Over the past three weeks, leaders and delegates from 195 world nations have been formulating a global agreement on the reduction of climate change at the 2015 Paris Climate Conference. They’ve now reached this agreement, and governments are expected to follow through with their various commitments to make it happen. A key part of this agreement would be the pledges made by individual countries to reduce their emissions.
The final draft of the agreement was recently released to the public and outlines the various measures that need to be made to limit the rise in average global temperature to well below 2°C, with 1.5°C being the ideal benchmark. The attendees called the agreement, “The single most important collective action for addressing climate change ever agreed upon.”
First off, the agreement recognized two fundamental facts:
- “That climate change represents an urgent and potentially irreversible threat to human societies and the planet and thus requires the widest possible cooperation by all countries.”
- “That deep reduction in global emissions will be required in order to achieve the ultimate objective of the Convention and emphasizing the need for urgency in addressing climate change.”
The most important thing for the global community to do is to keep things below that 2-degree mark, the conference delegates agreed, to ward off the most severe effect of global warming. As Justin Gillis reports for The New York Times, while we don’t know the exact temperature at which the entire Greenland and West Antarctic ice sheets will melt, staying below 2°C to avoid this is a good bet. And 1.5°C is an even better bet.
To meet this goal, we need to stop burning fossil fuels and limit the CO2 we’ve been releasing into the atmosphere, and the richest nations at the conference have agreed to raise enough funds that by 2020, US $100 billion a year will be made available to developing nations to help them achieve this.

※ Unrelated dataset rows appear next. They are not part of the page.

At the r2SCAN+rVV10 level, Rb3SmBi2Te6 (C2/m) shows a volume of 38.2 Å³ per atom.
According to DFT-r2SCAN, ordered RuAs0.5P1.5 (Pm) has a mean Bader charge (Ru) of 0.14 e, a mean Bader charge (As) of 0.03 e and a mean Bader charge (P) of -0.11 e.
According to r2SCAN + spin-orbit coupling, MnSb3 (Pnma) has a magnetic anisotropy constant of 0.99 MJ/m³, a magnetic anisotropy energy of 0.68 meV per magnetic atom, a magnetic anisotropy field of 6.4 T, a magnetic hardness parameter of 2.87, a bound on the energy product of 30 kJ/m³ and a spin magnetisation of 0.39 T.
According to DFT-r2SCAN, Ti6RhTe2 (P-62m) has a unscreened plasma energy of free electrons of 2.83 eV, a least unscreened plasma energy over polarisations of 1.66 eV, a lowest plasmon of 17.55 eV, a plasmonic quality −ε1/ε2 at 633 nm of 0.11, a sunlight absorbed by an opaque piece of 41 % and a daylight through a 10 nm film of 23 %.
According to r2SCAN+rVV10, Li3Pb2Br7 (Cmc21) has a theoretical least direct gap of 3.56 eV and a theoretical band gap with spin-orbit coupling of 2.74 eV.
According to DFT-r2SCAN, CaMg4Au (Pmma) has a nearest neighbours (Mg–Au) of 2.69 Å and a nearest neighbours (Ca–Au) of 3.03 Å.
At the r2SCAN + spin-orbit coupling level, FeWN2 (P63/mmc) shows an orbital moments (spins along c, Fe) of 0.087 μB and an orbital moments (spins along a, Fe) of 0.054 μB.
At the DFT-r2SCAN level, goosecreekite (CaAl2Si6O16·5H2O) shows a volume of 11.4 Å³ per atom. In experiments on it, the volume is 11.36 Å³/atom (diffraction).
According to DFT-HSE06, BiAlGeO5 (C2/c) has a theoretical least direct gap of 3.73 eV, a theoretical band gap with spin-orbit coupling of 3.31 eV and a theoretical least direct gap with spin-orbit coupling of 3.33 eV.
At the DFT-HSE06 level, Rb2NbCl4F2 (C2/m) shows a sizes of the largest moments within atomic spheres (Nb) of 0.42 μB.
At the r2SCAN+rVV10 level, SrZnBi2 (Pnma) shows a plasma frequency of 1.61 eV, a rms Fermi velocity of 5.39 ×10⁵ m/s, a resistivity times mean free path of 128 ×10⁻¹⁶ Ω m², a lowest plasma frequency of 0.65 eV, a highest plasma frequency of 2.31 eV and a resistivity times mean free path along best axis of 72.8 ×10⁻¹⁶ Ω m².
According to DFT-r2SCAN, LaWBO6 (P21) has an electrons per atom (filled shells, B 2p) of 1.1, a band centre from the valence band top (filled shells, B 2p) of -5.14 eV, an electrons per atom (filled shells, O 2p) of 4.8 and a band centre from the valence band top (filled shells, O 2p) of -2.22 eV.
At the r2SCAN+rVV10 level, S (P212121) shows an elastic constant (C44) of 10.9 GPa, an elastic constant (C55) of 8.3 GPa and an elastic constant (C66) of 7.0 GPa.
At the r2SCAN+U level, Sr2InMoO6 (I4/mmm) shows an electrons per atom (filled shells, O 2p) of 5.1 and a band centre from the valence band top (filled shells, O 2p) of -3.68 eV.
According to DFT-r2SCAN, SrMg3Ga (P21/m) has an interband ε2 (3 eV) of 8.6 and an interband ε2 (5 eV) of 2.3.
At the r2SCAN+rVV10 level, KHg2O2I (P6222) shows a hole mass (in the ab plane) of 0.98 m_e.
At the r2SCAN shifted to the HSE06 gap level, Ca3Y2UN6 (C2/m) shows a refractive index at long wavelengths of 2.50, an electronic permittivity of 6.27, a refractive index at 589 nm of 2.68, a birefringence at long wavelengths of 0.106, a birefringence at 589 nm of 0.137 and a Abbe number of 9.3.
At the r2SCAN+U level, Cu9Ta16O48 (Fmmm) shows a mean Bader charge (Cu) of 1.15 e, a mean Bader charge (Ta) of 3.06 e and a mean Bader charge (O) of -1.24 e.
At the DFT-r2SCAN level, FeRh6Al5 (Cmmm) shows a log moment slope with log volume of 0.39 and a hydrostatic bulk modulus of 215 GPa.
At the DFT-r2SCAN level, Zr5InSn3 (P63/mcm) shows a nearest neighbours (Zr–In) of 2.89 Å, a nearest neighbours (Zr–Sn) of 2.96 Å and a nearest neighbours (Zr–Zr) of 2.98 Å.
At the DFT-r2SCAN level, Ca2Ru5B4 (Fmmm) shows a plasma frequency of 2.88 eV, a rms Fermi velocity of 2.88 ×10⁵ m/s, a resistivity times mean free path of 18.5 ×10⁻¹⁶ Ω m², a lowest plasma frequency of 1.73 eV, a highest plasma frequency of 3.60 eV and a resistivity times mean free path along best axis of 12.4 ×10⁻¹⁶ Ω m².
According to DFT-r2SCAN, LaMgIrIn3 (Pmma) has a mean Bader basin volume (La) of 24.4 Å³, a mean Bader basin volume (Mg) of 6.5 Å³, a mean Bader basin volume (Ir) of 28.9 Å³ and a mean Bader basin volume (In) of 26.0 Å³.
At the DFT-r2SCAN level, SrYb4Si5O17 (P21/m) shows a mean Bader charge (Sr) of 1.70 e, a mean Bader charge (Yb) of 2.23 e, a mean Bader charge (Si) of 3.32 e and a mean Bader charge (O) of -1.60 e.
According to r2SCAN+U, LiGa4VO8 (C2/m) has a mean spins with what they induce (V) of 2 μB.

As it was noted – developed nations have essentially gotten away with using fossil fuels to build themselves up, and can now afford to invest in renewable energy sources, whereas developing nations never got that chance.
To ensure progress and to enforce the individual goals set for each country, delegates are legally required to meet up again in 2023, and then every five years following, with new reduction targets for emissions to be evaluated by committee.
“Though the individual countries’ plans are voluntary, the legal requirements that they publicly monitor, verify, and report what they are doing, as well as publicly put forth updated plans, are designed to create a ‘name-and-shame’ system of global peer pressure, in hopes that countries will not want to be seen as international laggards,” The New York Times reports.
While President Obama called the deal “the best chance to save the one planet we have”, critics have pointed out that, at this stage, the commitments laid out in the agreement are simply not enough. “For example,” says Sarah Perkins from Australia’s Climate Change Research Centre, “current pledges in greenhouse gas reductions will only limit warming to 2.7 to 3°C by 2100”. She adds that to reach a target below 2°C, “dramatic, and quick reductions in fossilized energy sources are required, as well as removal of atmospheric carbon”, but the problem here is that everything is going to be set to a five-year timeline from 2023, which isn’t exactly the pace we need to make a meaningful change.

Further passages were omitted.